As Sunder Katwala has suggested "A no vote to punish Clegg and the Liberal Democrats will be a yes vote to George Osborne's plans for his 2015 election campaign”.

We can already foresee what the 2015 Conservative election strategy will look like. They will announce an end to public service cuts (at least for a year), sell off RBS and give out a few sweeteners in the form of tax cuts. The re-election narrative will be something like this; Labour crashed the economy, we came in took some tough decisions to stabilise the economy and provide tax cuts for families. It may be cynical, that does not mean it can't work.

On the other hand if the AV referendum produces a yes vote then the Lib Dems will be emboldened. They will demand more from the government, this will inevitably annoy the Tory right, the group who really control the destiny of the coalition. The most likely scenario for an early election would be if the Tory right reacted to a yes vote by forcing an early election (which they have threatened).

Why a yes vote will damage the coalition


A yes would also embolden the opposition. Despite Labour Party members and MPs being split down the middle on AV the Labour Party manifesto in 2010 implied support for it as a voting system. Ed Miliband has joined the cross party Yes campaign and has stood on a platform with Greens and Lib Dems.

A yes vote would be a shot in the arm for Ed Miliband at the expense of Cameron. Ed Miliband could rightly begin to claim that he represents new politics, a invaluable asset after 13 years of government in the not so distant past. Good council election results and a yes vote would be an energising start for the battles ahead including over the NHS.

Cameron has already shown that he is willing to perform U-turns when middle England turn against him; forestry sell offs, Bookstart, school sports, the list is growing.

To get re-elected under the alternative vote each candidate will need at least 50 per cent of the vote. Those 172 safe Conservative seats and 29 Lib Dem safe seats will no longer be so safe. It is not difficult to see how this would make life more difficult for those government MPs voting for huge public spending cuts.

This can only lead to pressure to curb the more controversial elements of government policy. Government MPs will be more nervous about their re-election under AV and they will be less cavalier about forcing through major public service reforms knowing they need 50 per cent of their constituents to vote for them. Expect more U-turns under AV.

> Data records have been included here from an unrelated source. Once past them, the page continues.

Se -3.767 2.179 -2.43
Se -13.179 5.415 -2.416
Se -5.624 5.405 -2.414
Se -7.345 8.779 -1.822
Al -16.912 9.772 -1.398
Al -13.057 3.232 -1.29
Al -9.414 3.285 -1.325
Al -7.562 6.423 -1.282
Al -11.282 6.502 -1.33
Al -15.006 6.604 -1.282
Al -13.136 9.738 -1.316
Al -9.494 9.769 -1.275
Al -5.609 3.26 -1.243
Al -13.053 3.253 1.219
Al -7.549 6.423 1.224
Al -14.989 6.604 1.223
Al -16.942 9.764 1.196
Al -9.493 9.787 1.234
Al -9.414 3.296 1.263
Al -5.632 3.256 1.349
Al -11.261 6.527 1.27
Al -13.131 9.736 1.271
Se -15.206 4.244 1.748
Se -15.048 10.848 2.325
Se -16.92 7.618 2.371
Se -9.369 7.61 2.371
Se -18.784 10.85 2.387
Se -5.667 1.085 2.496
Se -7.535 4.321 2.481
Se -11.265 4.375 2.465
Se -13.128 7.595 2.473
Se -11.241 6.527 5.596
Se -9.406 3.071 6.347
Se -13.318 9.848 6.337
Al -11.317 4.45 6.909
Al -13.07 7.509 6.911
Al -9.395 1.091 8.157

One Al vacancy (Al23Se24, charge -3), relaxed in r2SCAN+rVV10:
47
Lattice="-5.6373 9.764 0 -7.5163 2.1698 -8.1998 -9.3954 1.0849 8.1998" pbc="T T T"
Al -9.389 5.293 -6.914
Al -11.39 8.762 -6.916
Se -11.259 6.527 -5.896
Se -9.432 3.279 -5.707
Se -13.158 9.739 -5.718
Se -7.508 2.179 -2.469
Se -3.737 2.155 -2.425
Se -13.158 5.424 -2.423
Se -9.379 5.428 -2.393
Se -5.642 5.443 -2.43
Se -15.041 8.673 -2.419
Se -11.265 8.681 -2.387
Se -7.507 8.684 -2.421
Se -16.921 11.92 -2.419
Al -13.212 3.227 -1.287
Al -9.393 3.237 -1.316
Al -5.617 3.265 -1.324
Al -15.095 6.467 -1.288
Al -11.282 6.498 -1.285
Al -7.497 6.577 -1.259
Al -9.329 9.745 -1.258
Al -16.923 9.752 -1.288
Al -13.166 9.781 -1.317
Al -9.381 3.246 1.242
Al -5.63 3.266 1.239
Al -13.16 9.787 1.24
Al -13.268 3.317 1.288
Al -15.043 6.386 1.288
Al -11.255 6.533 1.267
Al -7.41 6.577 1.312
Al -16.953 9.747 1.27
Al -9.288 9.834 1.313
Se -11.255 4.338 2.335
Se -13.158 7.625 2.342
Se -5.66 1.1 2.359
Se -7.519 4.325 2.362
Se -16.914 7.582 2.375
Se -9.384 7.609 2.389
Se -15.053 10.842 2.381
Se -18.811 10.865 2.375
Se -14.98 4.376 2.491
Se -9.396 3.269 5.717
Se -13.139 9.759 5.73
Se -11.29 6.502 5.805
Al -11.211 4.299 6.916
Al -13.163 7.665 6.916
Al -14.997 10.875 7.461

One Se vacancy (Al24Se23, charge -2), loosely relaxed in r2SCAN+rVV10:
47
Lattice="-5.6373 9.764 0 -7.5163 2.1698 -8.1998 -9.3954 1.0849 8.1998" pbc="T T T"
Al -7.534 2.19 -6.915
Al -9.414 5.438 -6.863
Al -11.278 8.647 -6.861
Se -13.163 9.783 -5.77
Se -9.403 3.25 -5.744
Se -11.216 6.543 -5.619
Se -3.637 2.098 -2.471
Se -17.042 11.891 -2.455
Se -9.359 5.224 -2.404
Se -5.655 5.21 -2.365
Se -13.166 5.394 -2.442
Se -7.545 8.57 -2.375
Se -11.351 8.748 -2.401
Se -14.953 8.758 -2.366
Al -11.237 6.506 -1.391
Al -9.335 2.871 -1.32
Al -5.658 2.878 -1.257
Al -13.187 3.238 -1.28
Al -7.519 6.357 -1.292
Al -15.008 6.577 -1.343
Al -9.457 9.728 -1.31
Al -16.843 9.769 -1.287
Al -13.158 10.71 -1.338
Al -13.136 10.01 1.143
Al -9.437 3.246 1.24
Al -15.036 6.545 1.208
Al -11.254 6.538 1.17
Al -13.145 3.301 1.28
Al -5.51 3.252 1.298
Al -7.506 6.482 1.266
Al -16.849 9.825 1.281
Al -9.431 9.798 1.276
Se -13.138 7.728 2.196
Se -7.498 4.316 2.377
Se -15.042 4.385 2.407
Se -11.292 4.419 2.421
Se -16.885 7.626 2.402
Se -9.393 7.595 2.375
Se -18.778 10.884 2.396
Se -5.605 1.105 2.517
Se -15.031 10.889 2.513
Se -9.389 3.234 5.811
Se -11.275 6.469 5.868
Se -13.218 9.669 5.875
Al -15.087 10.814 6.927
Al -11.29 4.29 6.96
Al -13.222 7.444 6.975

One Se vacancy (Al24Se23, charge -1, atomic moments summing to 0.3 μB), relaxed in r2SCAN+rVV10:
47
Lattice="-5.6373 9.764 0 -7.5163 2.1698 -8.1998 -9.3954 1.0849 8.1998" pbc="T T T"
Al -7.52 2.18 -6.93
Al -9.395 5.416 -6.899
Al -11.284 8.668 -6.907
Se -9.384 3.244 -5.754
Se -11.264 6.511 -5.751
Se -13.156 9.779 -5.776
Se -3.714 2.124 -2.431
Se -5.668 5.24 -2.376
Se -9.352 5.268 -2.387
Se -13.16 5.429 -2.44
Se -7.525 8.608 -2.397
Se -11.343 8.777 -2.385
Se -16.951 11.916 -2.424
Se -14.939 8.809 -2.347
Al -11.252 6.527 -1.352
Al -5.759 2.947 -1.28
Al -9.262 2.96 -1.292
Al -13.168 3.252 -1.301
Al -7.509 6.412 -1.285
Al -15.005 6.588 -1.318
Al -9.416 9.735 -1.291
Al -16.88 9.775 -1.274
Al -13.159 10.468 -1.317
Al -15.041 6.533 1.237
Al -11.257 6.531 1.205
Al -13.143 9.928 1.216
Al -9.395 3.22 1.274
Al -5.617 3.213 1.29
Al -13.162 3.275 1.262
Al -7.51 6.494 1.276
Al -16.891 9.797 1.295
Al -9.403 9.772 1.29
Se -13.144 7.679 2.273
Se -7.51 4.329 2.415
Se -15.037 4.366 2.408
Se -11.281 4.374 2.379
Se -16.905 7.605 2.414
Se -9.395 7.584 2.405
Se -18.802 10.872 2.408
Se -5.607 1.082 2.505
Se -15.045 10.86 2.506
Se -9.38 3.265 5.786
Se -11.264 6.488 5.816
Se -13.183 9.699 5.807
Al -11.284 4.313 6.93
Al -13.196 7.492 6.928
Al -15.046 10.836 6.903

One Se vacancy (Al24Se23, charge -3, atomic moments summing to 0.3 μB), loosely relaxed in r2SCAN+rVV10:
47
Lattice="-5.6373 9.764 0 -7.5163 2.1698 -8.1998 -9.3954 1.0849 8.1998" pbc="T T T"
Al -7.559 2.21 -6.915
Al -9.518 5.415 -6.915
Al -11.288 8.643 -6.848
Se -13.175 9.794 -5.783
Se -9.434 3.255 -5.749
Se -11.26 6.557 -5.602
Se -3.629 2.068 -2.538
Se -11.237 8.589 -2.475
Se -9.303 5.186 -2.419
Se -5.612 5.214 -2.367
Se -13.146 5.382 -2.414
Se -16.999 11.891 -2.403
Se -7.505 8.553 -2.345
Se -14.924 8.752 -2.33
Al -11.165 6.448 -1.395
Al -15.032 6.556 -1.355
Al -13.142 10.833 -1.366
Al -5.63 2.871 -1.258
Al -7.486 6.332 -1.278
Al -16.82 9.749 -1.267
Al -9.477 9.711 -1.344
Al -9.305 2.936 -1.228
Al -13.147 3.243 -1.243
Al -13.154 10.086 1.087
Al -15.086 6.547 1.188
Al -11.262 6.519 1.164
Al -9.472 9.879 1.228
Al -5.514 3.207 1.268
Al -13.143 3.331 1.317
Al -9.467 3.301 1.301
Al -7.529 6.475 1.279
Al -16.872 9.82 1.293
Se -13.166 7.759 2.103
Se -9.416 7.634 2.331
Se -7.499 4.338 2.421
Se -15.074 4.398 2.416
Se -16.945 7.61 2.377
Se -18.793 10.896 2.403
Se -5.647 1.094 2.539
Se -11.333 4.457 2.513
Se -15.057 10.897 2.513
Se -9.376 3.196 5.762
Se -11.251 6.467 5.878
Se -13.171 9.661 5.916
Al -11.29 4.252 6.928
Al -15.057 10.808 6.93
Al -13.194 7.423 6.994

One interstitial Al atom (Al25Se24, charge +3), relaxed in r2SCAN+rVV10:
49
Lattice="-5.6373 9.764 0 -7.5163 2.1698 -8.1998 -9.3954 1.0849 8.1998" pbc="T T T"
Al -7.559 2.154 -6.95
Al -9.396 5.374 -7.022
Al -11.313 8.699 -7.017
Se -9.372 3.289 -5.764
Se -11.187 6.557 -5.778
Se -13.115 9.776 -5.776
Al -9.39 7.59 -4.103
Se -15.01 8.655 -2.509
Se -16.919 11.943 -2.511
Se -3.777 2.131 -2.444
Se -7.49 2.176 -2.395
Se -5.669 5.405 -2.431
Se -9.401 5.536 -2.42
Se -11.177 8.613 -2.415
Se -7.598 8.625 -2.427
Se -13.14 5.419 -2.263
Al -16.933 9.739 -1.442
Al -13.128 3.179 -1.259
Al -9.424 3.207 -1.345
Al -5.591 3.264 -1.257
Al -15.078 6.551 -1.268
Al -13.2 9.755 -1.332
Al -7.47 6.481 -1.189
Al -9.391 9.81 -1.186
Al -11.283 6.5 -1.125
Al -16.901 9.769 1.117
Al -5.694 3.209 1.337
Al -13.119 3.295 1.337
Al -9.415 3.324 1.251
Al -14.981 6.511 1.323
Al -13.103 9.717 1.259
Al -11.246 6.526 1.433
Al -7.516 6.515 1.37
Al -9.397 9.766 1.38
Se -15.043 10.849 2.254
Se -15.054 4.326 2.385
Se -17.004 7.656 2.406
Se -18.78 10.731 2.417
Se -5.659 1.076 2.478
Se -11.262 4.323 2.504
Se -7.53 4.325 2.451
Se -13.17 7.612 2.498
Se -9.362 7.614 2.527
Se -9.366 3.256 5.713
Se -11.303 6.483 5.668
Se -13.134 9.773 5.741
Al -11.267 4.329 6.812
Al -13.149 7.584 6.823
Al -14.971 10.889 6.856

One interstitial Al atom (Al25Se24, charge -1), relaxed in r2SCAN+rVV10:
49
Lattice="-5.6373 9.764 0 -7.5163 2.1698 -8.1998 -9.3954 1.0849 8.1998" pbc="T T T"
Al -7.494 2.188 -6.972
Al -9.425 5.678 -7.006
Al -11.103 8.572 -7.005
Se -9.363 3.356 -5.941
Se -13.073 9.786 -5.876
Se -11.323 6.501 -5.728
Se -7.546 2.132 -2.514
Se -3.903 2.059 -2.476
Se -5.816 5.327 -2.495
Se -13.24 5.349 -2.363
Se -9.495 5.329 -2.363
Se -15.088 8.616 -2.438
Se -11.366 8.612 -2.423
Se -7.576 8.624 -2.403
Se -16.99 11.86 -2.389
Al -13.211 3.164 -1.256
Al -5.734 3.194 -1.297
Al -7.622 6.438 -1.279
Al -15.11 6.498 -1.268
Al -11.344 6.468 -1.279
Al -9.5 9.679 -1.297
Al -13.268 9.797 -1.252
Al -9.402 3.077 -1.229
Al -15.996 10.236 -0.819
Al -18.395 8.941 -0.322
Al -13.153 3.247 1.301
Al -9.323 3.21 1.329
Al -5.641 3.263 1.29
Al -15.04 6.537 1.292
Al -11.249 6.534 1.269
Al -7.476 6.527 1.276
Al -13.158 9.844 1.306
Al -9.392 9.796 1.255
Al -16.722 9.863 1.605
Se -11.255 4.344 2.381
Se -15.026 4.362 2.4
Se -13.143 7.617 2.391
Se -9.365 7.628 2.408
Se -5.587 1.118 2.452
Se -7.471 4.386 2.459
Se -16.868 7.599 2.505
Se -18.761 10.896 2.506
Se -14.857 10.949 2.735
Se -11.527 6.394 5.567
Se -13.21 9.728 5.732
Se -9.457 3.239 5.755
Al -11.429 4.251 6.777
Al -13.363 7.527 6.794
Al -15.07 10.825 6.879

One interstitial Al atom (Al25Se24, charge -3), relaxed in r2SCAN+rVV10:
49
Lattice="-5.6373 9.764 0 -7.5163 2.1698 -8.1998 -9.3954 1.0849 8.1998" pbc="T T T"
Al -10.702 7.144 -7.748
Al -11.236 9.734 -7.248
Al -7.302 2.048 -6.885
Al -9.231 5.073 -6.8
Se -9.264 2.967 -5.586
Se -11.156 6.16 -5.557
Se -13.109 9.609 -5.645
Se -5.673 5.458 -2.521
Se -3.695 2.162 -2.435
Se -13.14 5.5 -2.396
Se -14.998 8.766 -2.362
Se -16.899 12.017 -2.355
Se -7.388 2.254 -2.262
Se -9.353 5.458 -2.32
Se -11.211 8.725 -2.325
Se -7.459 8.704 -2.31
Al -13.205 3.293 -1.27
Al -15.042 6.575 -1.278
Al -16.966 9.804 -1.313
Al -9.298 3.25 -1.215
Al -11.259 6.545 -1.241
Al -7.432 6.513 -1.223
Al -9.321 9.837 -1.191
Al -13.103 9.867 -1.224
Al -5.053 3.616 -1.007
Al -17.779 9.325 1.035
Al -9.375 3.148 1.327
Al -13.276 3.218 1.287
Al -7.386 6.418 1.336
Al -15.044 6.523 1.286
Al -11.26 6.461 1.296
Al -13.199 9.768 1.317
Al -5.556 3.132 1.441
Al -9.284 9.726 1.369
Se -15.086 10.772 2.338
Se -11.269 4.308 2.369
Se -9.337 7.497 2.377
Se -13.136 7.57 2.401
Se -5.603 0.925 2.475
Se -7.477 4.26 2.465
Se -15 4.433 2.514
Se -16.891 7.534 2.463
Se -18.758 10.939 2.592
Se -11.262 6.571 5.607
Se -13.167 9.948 5.62
Se -9.385 3.381 5.761
Al -13.178 7.7 6.677
Al -9.339 1.233 6.974
Al -11.346 4.415 7.016

One interstitial Al atom (Al25Se24, charge -2, atomic moments summing to 0.3 μB), loosely relaxed in r2SCAN+rVV10:
49
Lattice="-5.6373 9.764 0 -7.5163 2.1698 -8.1998 -9.3954 1.0849 8.1998" pbc="T T T"
Al -9.408 5.701 -7.031
Al -11.075 8.574 -7.018
Al -7.504 2.178 -6.942
Se -9.35 3.359 -5.897
Se -13.059 9.786 -5.832
Se -11.303 6.508 -5.72
Se -7.539 2.139 -2.522
Se -3.928 2.052 -2.535
Se -5.84 5.33 -2.549
Se -15.057 8.618 -2.505
Se -16.967 11.866 -2.451
Se -11.356 8.596 -2.404
Se -7.568 8.636 -2.387
Se -13.27 5.323 -2.276
Se -9.493 5.334 -2.335
Al -5.717 3.214 -1.332
Al -7.595 6.438 -1.281
Al -11.355 6.454 -1.262
Al -15.16 6.552 -1.253
Al -9.497 9.712 -1.305
Al -13.278 9.8 -1.273
Al -13.182 3.078 -1.233
Al -9.406 3.052 -1.239
Al -15.995 10.226 -0.843
Al -18.358 8.973 -0.371
Al -9.365 9.831 1.249
Al -13.131 3.193 1.318
Al -9.321 3.198 1.313
Al -5.601 3.293 1.255
Al -11.253 6.537 1.275
Al -7.434 6.532 1.274
Al -15.068 6.582 1.301
Al -13.163 9.852 1.279
Al -16.795 9.845 1.579
Se -5.585 1.142 2.422
Se -11.238 4.339 2.38
Se -15.01 4.371 2.36
Se -7.456 4.38 2.439
Se -13.142 7.639 2.389
Se -9.353 7.637 2.377
Se -16.873 7.598 2.57
Se -18.783 10.893 2.599
Se -14.886 10.93 2.698
Se -11.588 6.357 5.564
Se -9.481 3.242 5.792
Se -13.214 9.71 5.764
Al -11.476 4.242 6.826
Al -13.388 7.5 6.838
Al -15.064 10.825 6.908

One interstitial Se atom (Al24Se25, charge +2), relaxed in r2SCAN+rVV10:
49
Lattice="-5.6373 9.764 0 -7.5163 2.1698 -8.1998 -9.3954 1.0849 8.1998" pbc="T T T"
Al -7.412 2.166 -6.925
Al -11.186 8.466 -6.157
Al -9.506 5.6 -6.137
Se -9.394 3.273 -5.932
Se -13.143 9.741 -5.794
Se -11.513 6.334 -5.109
Se -5.676 5.347 -2.554
Se -3.814 2.188 -2.483
Se -14.949 8.688 -2.462
Se -16.86 12.004 -2.508
Se -7.459 2.191 -2.382
Se -9.353 5.442 -2.424
Se -11.25 8.689 -2.447
Se -7.478 8.692 -2.446
Se -13.197 5.398 -2.316
Al -16.859 9.812 -1.449
Al -9.356 3.272 -1.298
Al -11.26 6.517 -1.292
Al -7.459 6.519 -1.323
Al -13.108 9.781 -1.282
Al -9.372 9.768 -1.33
Al -13.073 3.216 -1.243
Al -5.601 3.293 -1.192
Al -14.983 6.605 -1.199
Se -19.806 8.35 -0.006
Al -16.953 9.802 1.149
Al -7.476 6.44 1.227
Al -9.471 9.793 1.207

In short, voters who would like to see the policies of the Coalition frustrated would be wise to vote 'Yes' in the referendum. Much of the Coalition's programme, including the deep marketisation of the NHS, were not voted for by anyone in the last election, even if they seem planned.  So it is not necessarily perverse for those who see only a marginal difference between the actual voting systems on offer in the referendum to take the opportunuty to "answer a different question" as Peter Kellner's recent YouGov blog post put it. For the reasons set out above, a 'Yes' will isolate Cameron, who is more vulnerable than he appears and divide the Tories. At the same it will also open up the main division within the Lib Dems by strengthening social liberals like Vince Cable who as the Guardian reports wish to reopen the option of support for a future Labour government (and this could be decisive in future elections, whatever the referendum result). On the other hand a 'No' vote will strengthen Cameron's grip over his own party while such a defeat will lock the Lib Dems into the Coalition and its bet, which may well prove a shrewd one, that they can engineer growth in 2014 and win a second, joint term in a year later.